Typically base load is about 40% of total consumption in a grid, though this varies widely. As we have already seen, three-hours storage provides this with better than 90% availability, even with a small number of sites. By using this for base load you guarantee the “firm” commitment would be useful. You would never have demand for less than 20% capacity, which would be equal to that base load. Further, much of the power generated above the 20% level would occur during times when demand was well above base. Possibly the three hours by itself would be enough to time shift additional power to when it is needed. If not, no more than hour or two more is needed for such time shifting. So total storage requirements would be four or five hours of whatever percentage of capacity was contracted as a firm commitment.
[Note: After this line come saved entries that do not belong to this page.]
Estimates from a network trained on simulations for known or invented materials (not first-principles results):

With ML-r²SCAN, we obtain for La4Zn2Au3 [C2/m] an ε_2 at 3 eV excluding the intraband (Drude) term of 6.20.
Calculations on Mn2HfZn9 [P4/mmm] with ML-r²SCAN yield an ε_2 at 3 eV excluding the intraband (Drude) term of 15.4.
With ML-r²SCAN, we obtain for La7Sc6Ru5Rh6 [Immm] an ε_2 at 3 eV excluding the intraband (Drude) term of 17.4.
With ML-r²SCAN, we obtain for Tm5Ge3C [P63/mcm] an ε_2 at 3 eV excluding the intraband (Drude) term of 12.1.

# Predictions of a model fitted to DFT for materials that may not exist

Compound & Space group & System & Functional & Remark & Result \\
\hline
AlHBr$_{2}$ & Immm, #71 & - & ML-r²SCAN+rVV10 & - & shear modulus 18.6 GPa \\
GaSb$_{0.875}$As$_{0.125}$–InSb$_{0.5}$As$_{0.5}$ heterointerface on InP(001) & - & - & ML-HSE06 + SOC & this method failed a lab check & electron barrier from the first layer into the second -0.62 eV \\
Rh & Fm-3m & dilute S solute & ML-r²SCAN & - & heat of solution from its element 1.07 eV \\
Na$_{2}$Si$_{3}$O$_{7}$ & P2$_{1}$/c, #14 & - & ML-r²SCAN & - & mean electron effective mass 0.51 m_e \\
Sn–In$_{0.0625}$Al$_{0.375}$Ga$_{0.5625}$As heterointerface on Si$_{0.25}$Ge$_{0.75}$(110) & - & - & ML-HSE06 + SOC & this method failed a lab check & electron barrier from the first layer into the second 0.49 eV \\
Rb$_{5}$Zr$_{10}$Sc$_{3}$Bi$_{2}$Se$_{30}$ & C2, #5 & neutral rubidium vacancy, Rb-rich chemical potentials & ML-r²SCAN & - & formation energy 3.46 eV \\
(211)-oriented MnRh$_{5}$Al$_{2}$ surface & P-4m2, #115 & - & ML-r²SCAN & - & surface energy 2.23 J/m2 \\
In$_{0.1875}$Ga$_{0.8125}$As$_{0.25}$Sb$_{0.75}$–GaSb heterointerface on GaSb(001) & - & - & ML-HSE06 + SOC & this method failed a lab check & electron barrier from the first layer into the second 0.34 eV \\
Er in contact with ZnTe(110) & - & - & ML-r²SCAN & - & interface energy -2.08 J/m² \\
Zn$_{4}$TeSeSO & I-42m, #121 & T = 300 K & ML-r²SCAN & - & isotopically pure lattice thermal conductivity 8.6 W/(m K) \\
(110)-oriented ScFe$_{3}$Rh$_{4}$ surface & P4/mmm, #123 & - & ML-r²SCAN & - & surface energy 2.04 J/m2 \\
Ga$_{0.9375}$Al$_{0.0625}$As–Al$_{0.5625}$In$_{0.4375}$As heterointerface on Ge(110) & - & - & ML-HSE06 + SOC & this method failed a lab check & hole barrier from the first layer into the second 0.08 eV \\
Ti & P6$_{3}$/mmc, #194 & Ge as a dilute alloying solute & ML-r²SCAN & - & heat of solution from its element -1.35 eV \\
Ru$_{2}$WPd & Cmmm, #65 & - & ML-r²SCAN & - & shear modulus 157 GPa \\
BaAg$_{9}$Zn$_{2}$ & I4$_{1}$/amd, #141 & - & ML-r²SCAN & - & formation energy -0.11 eV/atom \\
La3CrTi3O12 & I-42m & - & ML-r²SCAN+U & without LO-TO splitting & highest zone-center phonon frequency 786 cm-1 \\
P42/ncm AuBr(001) on P-1 HfZrO4(001) [baddeleyite (001)], fit 2 & - & - & ML-r²SCAN+rVV10 & this method failed a lab check & work of separation 0.30 J/m² \\
amorphous Si$_{0.74}$Al$_{0.26}$O$_{1.05}$N$_{0.54}$ & - & - & ML-r²SCAN with HSE06's shift & a learned potential made the glass; this method failed a lab check & estimated Tauc gap 5.51 eV \\
Hf8Al & I4/mmm & - & ML-r²SCAN & - & estimated band gap 0.00 eV \\
Si$_{5}$H$_{10}$N$_{2}$Te$_{2}$ & P2$_{1}$/c, #14 & - & ML-r²SCAN+rVV10 & - & hole mass 2.16 m_e \\
ScCoPt$_{6}$ & P4/mmm, #123 & - & ML-r²SCAN & - & plasma frequency 4.55 eV \\
(010)-oriented Ga$_{2}$Si$_{4}$GeN$_{6}$ surface & P2$_{1}$/c, #14 & from the bulk band edges & ML-r²SCAN & - & ionization energy 5.42 eV \\
YScO$_{3}$(001)/InGa$_{3}$N$_{4}$(010) [wurtzite (11-20)] heterojunction & - & - & ML-r²SCAN+rVV10 with HSE06 band edges & - & valence offset (film less substrate) -1.49 eV \\
dolomite-type CaSn(BO$_{3}$)$_{2}$ & - & beryllium-for-boron substitution, defect formation energy minimized over growth conditions & ML-r²SCAN with HSE06 band edges & further charges may be stable & formation energy with Fermi level in mid gap 1.04 eV \\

# Output of a DFT surrogate for known or invented materials

Task: estimate the ML-HSE06 with spin–orbit coupling result for the interface of In0.5625Al0.4375As0.875Sb0.125 with AlPSb (Sb content 81.25%) (substrate: InP(001)) (remark: this method failed a lab check).
Answer: barrier height for electrons going from In0.5625Al0.4375As0.875Sb0.125 to AlP0.1875Sb0.8125 0.4 eV

Q: What does an ML model of a learned potential give for a-Si–La–Ti–O–N (31.1 at.% Si, 3.7 at.% La, 2.2 at.% Ti, 44.7 at.% O and 18.3 at.% N)?
A: The volumetric mass density is 3.0 g/cm^3.

Task: estimate the ML-r2SCAN result for amorphous Si48S52 (remark: a learned potential made the glass).
Answer: low-frequency dielectric constant 6.4

Q: What does ML-r2SCAN give for a (211) slab of Mg4Mn3Ga3 (Im-3)?
A: The workfunction is 3.8 eV.

Task: estimate the ML-r2SCAN result for HfPa3Te20 (C2/m).
Answer: resistivity ρ at 300 K 178 micro-ohm cm

Task: estimate the ML model of a dielectric-dependent hybrid with spin–orbit coupling result for the interface of β-AlGaO3 with β-Ga2O3 (substrate: β-Al0.75In0.5Ga0.75O3(−201)) (remark: this method failed a lab check).
Answer: barrier height for electrons going from β-AlGaO3 to β-Ga2O3 -0.8 eV

Q: What does ML-r2SCAN give for Tc3Ir/ZrO2, with 2 interfacial O atoms per nm² (remark: a learned potential made the glass)?
A: The unrelaxed work of separation is 2.7 J m⁻².

Task: estimate the ML-r2SCAN result for the (112) surface of SrPdF4 (I4/mcm) (from the bulk band edges).
Answer: valence band maximum below the vacuum level 6.5 eV

Q: What does ML-r²SCAN+rVV10 give for amorphous Sn77As16Se7 (remark: a learned potential made the glass)?
A: The formation energy relative to the pure elements is 0.1 eV per atom.

Q: What does ML-r2SCAN give for BaAgYSi2 (I-4m2)?
A: The predicted VBM–CBM gap is 0.0 eV.

Q: What does ML-r²SCAN+rVV10 give for amorphous 60.4HfO2·25.8B2O3·13.8BaO (remark: a learned potential made the glass)?
A: The volumetric mass density is 6.3 g/cm^3.

Task: estimate the ML-HSE06 with spin–orbit coupling result for the interface of AlGaAs (Al content 75%) with AlAsP (P content 25%) (substrate: Ge(110)) (remark: this method failed a lab check).
Answer: barrier height for electrons going from Al0.75Ga0.25As to AlAs0.75P0.25 -0.2 eV

Task: estimate the ML-r²SCAN with HSE06 band edges result for YIn on CdS(0001) (remark: this method failed a lab check).
Answer: barrier height ΦBn -0.4 eV

Q: What does ML-RPBE give for a (0001) slab of InFeZr2 (R-3m)?
A: The ΔE_S (RPBE) is -2.9 eV.

Q: What does ML-r2SCAN give for crystalline Pd3Hf/SiO2 (remark: a learned potential made the glass; this method failed a lab check)?
A: The WF_eff is 4.3 eV.

Q: What does ML-r2SCAN give for Al and Ni on each other's sites in U3NiAl2N (Fd-3m) (charge: 0)?
A: The antisite pair formation energy (nearby sites) is 1.1 eV.

Task: estimate the ML model of a dielectric-dependent hybrid with spin–orbit coupling result for the interface of Sr0.5Pb0.5Hf0.25Ge0.75O3 with YAl0.75In0.25O3 (substrate: Sr0.5Pb0.5Hf0.25Ge0.75O3(001)) (remark: this method failed a lab check).
Answer: barrier height for holes going from Sr0.5Pb0.5Hf0.25Ge0.75O3 to YAl0.75In0.25O3 0.9 eV

Q: What does ML-r²SCAN+rVV10 with HSE06 band edges give for F-43m ZnS(100)/R-3c AlF3(0001)?
A: The barrier height for holes going from ZnS to AlF3 is 5.4 eV.

Task: estimate the ML-r2SCAN result for ScNi9Ge2 (P4/mmm).
Answer: K0 196 GPa

Task: estimate the ML-r²SCAN with HSE06 band edges result for a Ti atom occupying a Nb lattice site in Ca2NbN3 (C2/c) (at the defect's most favorable μ limit) (remark: further charges may be stable).
Answer: formation energy with the Fermi level at midgap 0.2 eV

Q: What does ML-r²SCAN+rVV10 give for InPS (P21/c) (remark: without LO-TO splitting)?
A: The highest Γ-point phonon frequency is 433 cm⁻¹.

Q: What does ML-r²SCAN with HSE06 band edges give for a Li atom occupying a Hg lattice site in Ag2HgSiS4 (I-42m) (remark: further charges may be stable)?
A: The trap level Et − Ev (-1/0) is 0.1 eV.

Q: What does ML-r²SCAN and r²SCAN+rVV10 give for Zn3Fe2SiS8 (P-4)?
A: The static relative permittivity is 10.

Task: estimate the ML-r2SCAN result for MoPdAg2 (P21/m).
Answer: formation enthalpy 0.1 eV per atom

Task: estimate the ML-HSE06 result for interstitial Li in Li2BaTe2 (Pnma) (remark: further charges may be stable).
Answer: trap level Et − Ev (0/+1) 2.4 eV

Task: estimate the ML-HSE06 result for GaGe2Si4As (R3m).
Answer: predicted VBM–CBM gap 0.9 eV

Task: estimate the ML-r²SCAN+rVV10 with HSE06 band edges result for P4/nmm CaHBr(001)/P-3m1 CaMg2N2(0001).
Answer: barrier height for holes going from CaHBr to CaMg2N2 -3.8 eV

Task: estimate the ML-HSE06 result for LiAlO2 (Pna21).
Answer: ε_inf 2.6

Task: estimate the ML-HSE06 result for Nb3SeF3Br4 (P3m1).
Answer: predicted VBM–CBM gap 1.8 eV

Q: What does ML-r²SCAN+rVV10 with HSE06 band edges give for Al vacancy in Cs2KAl3Hg6Te12 (R3) (remark: further charges may be stable)?
A: The trap level Et − Ev (-1/0) is 0.6 eV.

Task: estimate the ML-r2SCAN result for a neutral S monovacancy in Y4AgSeS2 (P2/m) (S-rich limit).
Answer: formation enthalpy 4.9 eV

Q: What does ML-PBEsol give for SrMg5InBi3Pd9 (C2/c)?
A: The shear modulus G is 29 GPa.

Task: estimate the ML-r²SCAN result for yttrium dissolved at low concentration in fcc Al.
Answer: solution energy relative to the elemental solute -0.7 eV

Q: What does ML-r²SCAN give for cobalt dissolved at low concentration in bcc V?
A: The solution energy relative to the elemental solute is -0.4 eV.

Q: What does ML-r²SCAN give for yttrium dissolved at low concentration in hexagonal Hf [P6$_{3}$/mmc]?
A: The solution energy relative to the elemental solute is 0.6 eV.

Q: What does ML-r²SCAN give for aluminum dissolved at low concentration in hexagonal Ca [P6$_{3}$/mmc]?
A: The solution energy relative to the elemental solute is -0.2 eV.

A Pb interstitial (Pb_i) in PbF2 (P-62m) was studied in ML-HSE (remark: further charges may be stable), where its transition level above valence band (0/-1) equals 4.40 eV.

Within ML-HSE, Sb on O's site in Ga3AlO6 (R-3) (remark: further charges may be stable) is found to have a transition level above valence band (0/-1) of 3.96 eV.

Within ML-r2SCAN with HSE06 band edges, O vacancy in C11H11N3O7 (P-1) (remark: further charges may be stable) is found to have a transition level above valence band (0/-1) of 2.98 eV.

Within ML-r2SCAN with HSE06 band edges, a substitutional N impurity at the O site (N_O) in Ag2O3 (Fdd2) (remark: further charges may be stable) is found to have a transition level above valence band (0/-1) of 1.78 eV.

{"formula": "trigonal Ba2GeO4 (barium orthogermanate)", "sg": "No. 144", "xc": "ML-r2SCAN + spin-orbit coupling", "conduction band spin-splitting energy [meV]": 0.0}
{"formula": "Gd6ScNb3O18", "sg": "P1", "xc": "ML-r2SCAN + spin-orbit coupling", "conduction band spin-splitting energy [meV]": 4.0}
{"formula": "monoclinic Fr6Si2O7", "sg": "No. 14", "xc": "ML-r2SCAN + spin-orbit coupling", "conduction band spin-splitting energy [meV]": 0.0}
{"formula": "monoclinic LiKSnS2", "sg": "No. 12", "xc": "ML-r2SCAN + spin-orbit coupling", "conduction band spin-splitting energy [meV]": 0.0}
{"formula": "triclinic BaLiInGa2SeS5", "sg": "No. 2", "xc": "ML-r2SCAN + spin-orbit coupling", "conduction band spin-splitting energy [meV]": 0.0}
{"formula": "monoclinic Na2AsTe3", "sg": "No. 14", "xc": "ML-r2SCAN + spin-orbit coupling", "conduction band spin-splitting energy [meV]": 0.0}
{"formula": "S20H26N4", "sg": "P-1", "xc": "ML-r2SCAN + spin-orbit coupling", "conduction band spin-splitting energy [meV]": 0.0}
{"formula": "Sb2XeF14", "sg": "P-1", "xc": "ML-r2SCAN + spin-orbit coupling", "conduction band spin-splitting energy [meV]": 0.0}
{"formula": "tetragonal K3SiF7", "sg": "No. 127", "xc": "ML-r2SCAN + spin-orbit coupling", "conduction band spin-splitting energy [meV]": 0.0}
{"formula": "monoclinic K2LaBiO4", "sg": "No. 10", "xc": "ML-r2SCAN + spin-orbit coupling", "conduction band spin-splitting energy [meV]": 0.0}
{"formula": "triclinic Y4H9At2NO2", "sg": "No. 2", "xc": "ML-r2SCAN + spin-orbit coupling", "conduction band spin-splitting energy [meV]": 0.0}
{"formula": "triclinic C14H21PO4", "sg": "No. 2", "xc": "ML-r2SCAN + spin-orbit coupling", "conduction band spin-splitting energy [meV]": 0.0}
{"formula": "C12H10Cl2", "sg": "C2/c", "xc": "ML-r2SCAN + spin-orbit coupling", "conduction band spin-splitting energy [meV]": 0.0}
{"formula": "orthorhombic Y2CoH4Br4", "sg": "No. 64", "xc": "ML-r2SCAN + spin-orbit coupling", "conduction band spin-splitting energy [meV]": 0.0}
{"formula": "Rb2Y2ZrS6", "sg": "C2/m", "xc": "ML-r2SCAN + spin-orbit coupling", "conduction band spin-splitting energy [meV]": 0.0}
{"formula": "rhombohedral RaTi(BSe3)2", "sg": "No. 166", "xc": "ML-r2SCAN + spin-orbit coupling", "conduction band spin-splitting energy [meV]": 0.0}
{"formula": "orthorhombic S7H5F2NO2", "sg": "No. 19", "xc": "ML-r2SCAN + spin-orbit coupling", "conduction band spin-splitting energy [meV]": 0.0}
{"formula": "rhombohedral BiGaO3", "sg": "No. 148", "xc": "ML-r2SCAN + spin-orbit coupling", "conduction band spin-splitting energy [meV]": 0.0}
{"formula": "rhombohedral Cs4ZnP2", "sg": "No. 166", "xc": "ML-r2SCAN + spin-orbit coupling", "conduction band spin-splitting energy [meV]": 0.0}
{"formula": "tetragonal CsLaIn9Te2As9", "sg": "No. 119", "xc": "ML-r2SCAN + spin-orbit coupling", "conduction band spin-splitting energy [meV]": 0.0}
{"formula": "NZP-type RbTi2(PO4)3", "xc": "ML-r2SCAN + spin-orbit coupling", "conduction band spin-splitting energy [meV]": 0.0}
{"formula": "K4HgSb2", "sg": "R-3m", "xc": "ML-r2SCAN + spin-orbit coupling", "conduction band spin-splitting energy [meV]": 0.0}
{"formula": "tetragonal K17Mg9CdOF35", "sg": "No. 107", "xc": "ML-r2SCAN + spin-orbit coupling", "conduction band spin-splitting energy [meV]": 0.0}
{"formula": "Ba6Ca2Zr4O15", "sg": "Pnma", "xc": "ML-r2SCAN + spin-orbit coupling", "conduction band spin-splitting energy [meV]": 0.0}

Increasing storage to the full ten hours (or whatever would increase availability to 95%), it might well make sense to let wind provide more than base — to provide as much as 65% of the electric grid. While in practice we may never want anything close to an all-wind grid, we may well find that a wind/hydro dominated grid makes sense.
If you were to put in place today the cheapest low-carbon grid, it would come close to the 95% wind figure I mentioned. You would use existing hydro, new and existing geothermal, solar thermal in the deserts, and photovoltaics on tall buildings and other places where they can replace expensive structural material and also in sunny climates where concentrators could be used. You would take advantage of wave and tidal to some extent, along with biomass. You would use small quantities of natural gas, because fossil fuel use only needs to be near zero.
With all that, you’d still end up with somewhere between 80% and 90% of power supplied by wind — the lowest priced renewable alternative in the U.S.
Of course this is not something you would do all at once. As you phased in such a wind-dominated grid, the price of other renewables would drop. So in practice, if we were to use wind plus long-distance transmission and storage to begin decarbonizing the grid today, the new capabilities and increased purchase of variable-source electricity would encourage more investment in other renewable electricity sources (such as PV). Wind would probably come into balance with other renewables at the point where it provided 45% to 65% of electricity.